Understanding the concept of molar mass is crucial for solving stoichiometry problems in chemistry. Molar mass gives us the weight of one mole (approximately 6.022 x 10²³ particles) of a substance. This is usually expressed in grams per mole (g/mol).

To calculate the molar mass of a compound, add the molar masses of all the atoms in its chemical formula. For example, in the given exercise, the calculation for Na₂SiO₃ involved multiplying the atomic mass of sodium (Na) by 2 because there are two sodium atoms, adding the atomic mass of silicon (Si) once, and then adding the atomic mass of oxygen (O) multiplied by three since there are three oxygen atoms in the compound.

Key Steps for Molar Mass Calculation:

• Identify the number of each type of atom in the chemical formula.
• Look up the atomic mass for each element from the periodic table.
• Multiply the atomic mass of each element by the number of atoms of that element in the molecule.
• Add up all the individual masses to find the total molar mass.

Chemical Reaction Stoichiometry

Chemical reaction stoichiometry deals with the quantitative relationships between the reactants and products in a chemical reaction. It allows us to predict how much of each substance is needed or produced in a reaction.

To solve stoichiometry problems, it’s vital to work with a balanced chemical equation, which adheres to the law of conservation of mass. This law asserts that atoms are not created or destroyed in a chemical reaction.

Essential Principles of Stoichiometry:

• Use the coefficients in the balanced equation to understand the ratio of moles of reactants to moles of products.
• Convert mass of substances to moles or vice versa, depending on what the problem asks for, using the molar mass.
• Apply the mole ratios to find out the needed or produced amount of substances.

In the provided exercise, you can see how stoichiometry is used to calculate the moles of reactants required to produce a certain number of moles of the product.

Mole-to-Mass Conversion

Mole-to-mass conversion is a common task in chemistry that involves using a compound's molar mass to convert between the number of moles and the mass of a substance. You typically use the molar mass as a conversion factor to switch from moles to grams.

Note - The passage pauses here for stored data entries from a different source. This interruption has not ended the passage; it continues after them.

First-principles data

Compound; Symmetry; Case; measured; Functional; Remark; Result
FeAsO4(100) surface; Pmn2_1; 8.7 Å thick film; -; r²SCAN; not the ground state; EA 6.5 eV
Sr2RhGa6; -; (10-10)-oriented film, thickness ≈ 10 Å, indices referred to the ordered cell; -; vdW-DF-cx; -; work function Φ 2.3 eV
YPo(10-10) surface; Fm-3m; 5.1 Å thick film; -; HSE; -; EA 3.1 eV
calcium titanate-type MgAl2O4; -; As_O center (next to 4 Al), on 1 of 40 sublattice sites; -; SCAN+rVV10; -; "theoretical largest eigenvalue gap in the neighborhood of the Fermi level 2.655 eV; theoretical energy separation between the highest filled and lowest empty states 1.476 eV"
Ba2In5Al2Ga; P-4m2; -; -; TM; -; density of states N(E) averaged over approximately EF ± 0.4 eV 0.305 states/eV per atom
Y3CoTe(110) surface; P2_1/m; 10.4 Å thick film; -; HSE; doubtful: it includes the strain energy of another functional's geometry; γ_surf 1.1 J m-2
Mg2Y3Au3Zn; Cm; -; -; GGA-PBEsol; doubtful: it relaxed to a cell whose proportions differ from the given one's by over 8%; density of states N(E) averaged over approximately EF ± 0.4 eV 0.715 states/eV per atom
MgSn2As2(11-20) surface; R-3m; 8.1 Å thick film; -; r²SCAN; -; γ_surf 0.5 J m-2
MgPd2Ag; P4/mmm; Li substituting for Pd, 1 in 16; -; HSE; -; substitution energy 0.2 eV
Sr2LaFe3O9; P-3m1; V_Fe^{0} center (site 2 of 2), 45-atom simulation cell; -; r²SCAN; -; "mean radial displacement of the defect's first coordination shell (positive outward) 0.175 angstrom; maximum host-atom displacement 0.184 angstrom"
Ti2TaPt3; Imma; Nb_Ti center (next to 8 Pt, 2 Ta and 2 Ti), on 1 of 12 sublattice sites; -; PET-OMat-S (machine-learned potential); -; substitution energy 0.5 eV
Ti2Ge; I4/mmm; -; -; r²SCAN; -; density of states N(E) averaged over approximately EF ± 0.4 eV 0.926 states/eV per atom
ordered WSe0.5Te1.5; Pm; ultrathin sheet, 4-layer slab; -; rVV10; doubtful; work function Φ 4.5 eV
YAgSeTe; Cmm2; Ag_Y^{0} center (next to 4 Se and 2 Te), 32-atom supercell, referenced to the pure elements; -; r²SCAN; -; E_f 6.0 eV
SrAgIn(10-10) surface; P-62m; 13.5 Å thick film; -; r2SCAN+SOC; -; density of states N(E) averaged over approximately EF ± 0.2 eV 0.568 states/eV per atom
Ag2CdSiS2Se2(110) surface; Fmm2; 8.5 Å thick film; -; HSE; -; ionization potential (IP) 6.1 eV
Ti6Al2O; -; (0001)-oriented film, approximately 9 Å thick, indexed in the ordered unit cell, with Hf on the outermost Ti sites; -; r²SCAN; -; density of states N(E) averaged over approximately EF ± 0.2 eV 1.000 states/eV per atom
HfO2; Pca21; (110) surface, 3.6 Å film; bulk HfO2 (phase not stated): band gap = 5.6 eV; HLE16; -; theoretical Eg 4.5 eV
CoNiSi2(001) surface; P2_1; 4.4 Å thick film; -; vdW-DF2; -; density of states N(E) averaged over approximately EF ± 0.2 eV 0.517 states/eV per atom
BaMgAu2Zn2(10-10) surface; P-3m1; 3.9 Å thick film; -; GGA-PBEsol; -; theoretical Eg 0.0 eV
Ti2InN; R-3m; Ga_In center, on 1 of 7 sublattice sites; -; HSEsol; -; density of states N(E) averaged over approximately EF ± 0.4 eV 0.344 states/eV per atom
SnSi5C4Ge2; Pmm2; Ge_Sn^{0} center, 48-atom supercell, referenced to the pure elements; -; rMS-RPBEl; doubtful: it includes the strain energy of another functional's geometry; E_f -0.9 eV
Mg3PdAl3Ge2; P-62m; -; -; WC; -; formation energy per atom -0.4 eV atom⁻¹
CdZnSSe(100) surface; Pmn2_1; 6.1 Å thick film; -; PET-OMat-S (machine-learned potential); -; γ_surf 0.3 J m-2
Pd3InSn; C2/m; -; -; HSE; doubtful: it includes the strain energy of another functional's geometry; formation energy per atom -0.7 eV atom⁻¹
SnPS3; R-3; -; -; r2SCAN+rVV10; -; me* 0.98 m_e
Co3PdNi; R3m; -; -; MGGAC; -; "density of states N(E) averaged over approximately EF ± 0.2 eV 0.874 states/eV per atom; degree of spin polarisation around EF -67.30 %; largest on-site spin moment 1.981 μ_B"
Al3B2As5; Cm; V_As^{0} center (next to 1 B), 30-atom simulation cell; -; vdW-DF-cx; -; "total spin moment ms of the cell 0.982 μ_B; largest on-site spin moment 0.265 μ_B"
AgCuAl3; P-3m1; In_Ag center, on 1 of 8 sublattice sites; -; DFT-LDA; -; density of states N(E) averaged over approximately EF ± 0.4 eV 0.332 states/eV per atom
Sr2PdTeO6; C2/m; La substituting for Sr, 1 in 6; -; r²SCAN; -; "length of lattice vector a 10.63 angstrom; b-axis lattice constant 5.457 angstrom; c-axis lattice parameter 5.166 angstrom; mean distance between the dopant and its 8 nearest neighbours 2.598 angstrom; volume change per atom 1.037 %"
Co2AlGa3; Pn-3m; -; -; SCAN; -; theoretical Eg 0.0 eV
HfTeSe4; C2/m; -; -; r²SCAN; -; me* 0.15 m_e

Calculated properties

Within r2SCAN meta-GGA, Ga2LaLuZr in I-4m2 (4 GPa) (remark: without LO-TO splitting) is found to have a highest zone-center phonon of 231 cm-1. Within PET-OMat-S (machine-learned potential), IrPdSi2 in Pmc2_1 (remark: without LO-TO splitting) is found to have a highest zone-center phonon of 411 cm-1. Ge4SSe3 in R-3m was studied in PET-OMat-S (machine-learned potential) (remark: without LO-TO splitting), where its highest zone-center phonon equals 217 cm-1. BiOPSr4 in I4mm was studied in HSE06 hybrid DFT (remark: without LO-TO splitting), where its highest zone-center phonon equals 313 cm-1. MgCuZn2 in P63/mmc was studied in DFT (PBEsol) (remark: without LO-TO splitting), where its highest zone-center phonon equals 285 cm-1. Within HSE12, Co4Ge4NbTa3 in P-43m (+1% uniaxial deformation along [110], cell otherwise fixed) (remark: without LO-TO splitting) is found to have a highest zone-center phonon of 325 cm-1. S3Sn2Te in P3m1 was studied in r2SCAN+rVV10 (remark: without LO-TO splitting), where its highest zone-center phonon equals 332 cm-1. I6Na2Ru in R-3 was studied in rVV10 (remark: without LO-TO splitting), where its highest zone-center phonon equals 168 cm-1. Al3As3Ga2Sb2 in Cm (+1% isotropic strain within the (001) plane) was studied in HSE06 hybrid DFT (remark: without LO-TO splitting), where its highest zone-center phonon equals 352 cm-1. Cl4Rb2Zn in I4/mmm was studied in DFT (PBEsol) (remark: without LO-TO splitting), where its highest zone-center phonon equals 220 cm-1. YPdAu4 in F-43m was studied in DFT (PBEsol) (remark: without LO-TO splitting), where its highest zone-center phonon equals 247 cm-1. NbO4Y in Cmc2_1 was studied in DFT (PBEsol) (remark: without LO-TO splitting), where its highest zone-center phonon equals 859 cm-1. In the lab, NbO4Y (M fergusonite (monoclinic), C2/c) shows a highest zone-centre phonon of 832 cm⁻¹ (Raman-active modes only, Raman spectroscopy).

In practice, you multiply the number of moles of the substance by its molar mass to obtain the mass in grams. For example, in our textbook exercise, the calculated moles of Na₂CO₃ are converted to grams by multiplying by the molar mass of Na₂CO₃.

Steps for Mole-to-Mass Conversion:

• Determine the molar mass of the given substance.
• Use the formula: Mass (g) = Moles × Molar Mass (g/mol).
• Perform the multiplication to find the mass in grams.

This conversion is critical in preparing reactants for a chemical reaction to ensure exact stoichiometry and is fundamental in analytical chemistry for determining quantities of interest.